NANAIMO – The provincial budget is balanced, but there's a difference of opinion about whether it strikes the right balance.

The provincial budget is balanced, but there’s a difference of opinion about whether it strikes the right balance.


The B.C. Liberal government made its budget announcement Tuesday in the legislature.


“A balanced budget is critically important,” said Michelle Stilwell, a Liberal minister and MLA for Parksville-Qualicum. “It’s showing that we here in British Columbia are steady and we’re stable, we continue to be leaders and really, we’re the envy of the country compared to other provinces.”


Leonard Krog, NDP MLA for Nanaimo, said he’s delighted the budget is balanced, but said it’s only balanced in terms of revenues and expenditures.


“Ultimately, balancing a budget, for a government, is a fairly simple process except for the politics of it,” he said.


“What we’ve really seen is a government year after year says, ‘we’re giving you lower taxes,’ but in the meantime, bump up fixed fees that everybody pays, regardless of their income, and that’s contributing and exacerbating the growing disparities in our society.”

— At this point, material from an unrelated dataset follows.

the host's atoms."]}, "run_times": ["HSE06 single point, with a search for lower states, in our DFT code (72 atoms): 20 s on one H200.", "HSE06 relaxation, with a search for lower states, in our DFT code (72 atoms): 18 s on one H200.", "HSE06 band edges of the host in our DFT code (6 atoms): 9 s on 16 vCPUs (AMD EPYC).", "HSE06 relaxation, with a search for lower states, in our DFT code, 3 runs (72 atoms): 755 to 2,051 s each on 8 vCPUs (Intel Xeon).", "DD-RSH-CAM single point, with a search for lower states, in our DFT code (72 atoms): 28 s on one H200.", "DD-RSH-CAM relaxation, with a search for lower states, in our DFT code (72 atoms): 21 s on one H200.", "DD-RSH-CAM band edges of the host in our DFT code (6 atoms): 15 s on 16 vCPUs (AMD EPYC).", "DD-RSH-CAM relaxation, with a search for lower states, in our DFT code, 3 runs (72 atoms): 2,969 to 5,335 s each on 8 vCPUs (Intel Xeon).", "HSE06 single point, with a search for lower states, in our DFT code (72 atoms): 613 s on 8 vCPUs (Intel Xeon).", "DD-RSH-CAM single point, with a search for lower states, in our DFT code (72 atoms): 1,015 s on 8 vCPUs (Intel Xeon).", "HSE06 single point of a reference in our DFT code, 2 runs (2 atoms): 32 to 61 s each on 8 vCPUs (AMD EPYC).", "r²SCAN single point, with a search for lower states, in our DFT code, 3 runs (72 atoms): 73 to 181 s each on 8 vCPUs (Intel Xeon).", "r²SCAN single point of a reference in our DFT code, 2 runs (2 atoms): 7 to 11 s each on 8 vCPUs (AMD EPYC, Intel Xeon)."]}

Finance Minister Mike de Jong announced housing affordability measures, expanded disability assistance and breaks on MSP premiums and introduced a new B.C. Prosperity Fund.


Stilwell said there’s a lot in the budget that will benefit families on the mid-Island, pointing to an extension of the $1,200 Registered Education Savings Plan grant, a $1,000 home renovation tax credit for people with disabilities and $217 million over three years to the Ministry of Children and Family Development for vulnerable youths.


Stilwell’s Ministry of Social Development and Social Innovation is another budget beneficiary with a $456 million increase over the next three years.


“It means that we are able to manage the growing caseload that we have, as well as provide some equity and fairness into the system that we weren’t seeing for persons with disabilities across the province, as well as a moderate lift in rates,” she said.


The prosperity fund, seeded with $100 million in surplus dollars, is earmarked mostly to pay down the province’s debt. The fund was a Liberal election promise, originally linked with liquefied natural gas wealth.


“We in the Opposition call it the fantasy fund,” said Krog. “That was supposed to be the natural gas riches and we haven’t one plant out of 20 that are operating. It’s a shell game to cover the biggest broken promise any politician’s made in a campaign.”


He said there were many omissions in the budget speech, such as education funding, and no measures to address delays in the justice system, a shortage of family doctors, or ferry rates.


Krog said the NDP will continue to raise its concerns in the legislature and elsewhere.


“Ultimately, the people of British Columbia are going to pass judgment,” he said.


Stilwell said “there’s so much” in the budget for British Columbians.


“Really, what it comes down to is we’re focused on creating jobs and growing the economy so that we can make these investments,” she said.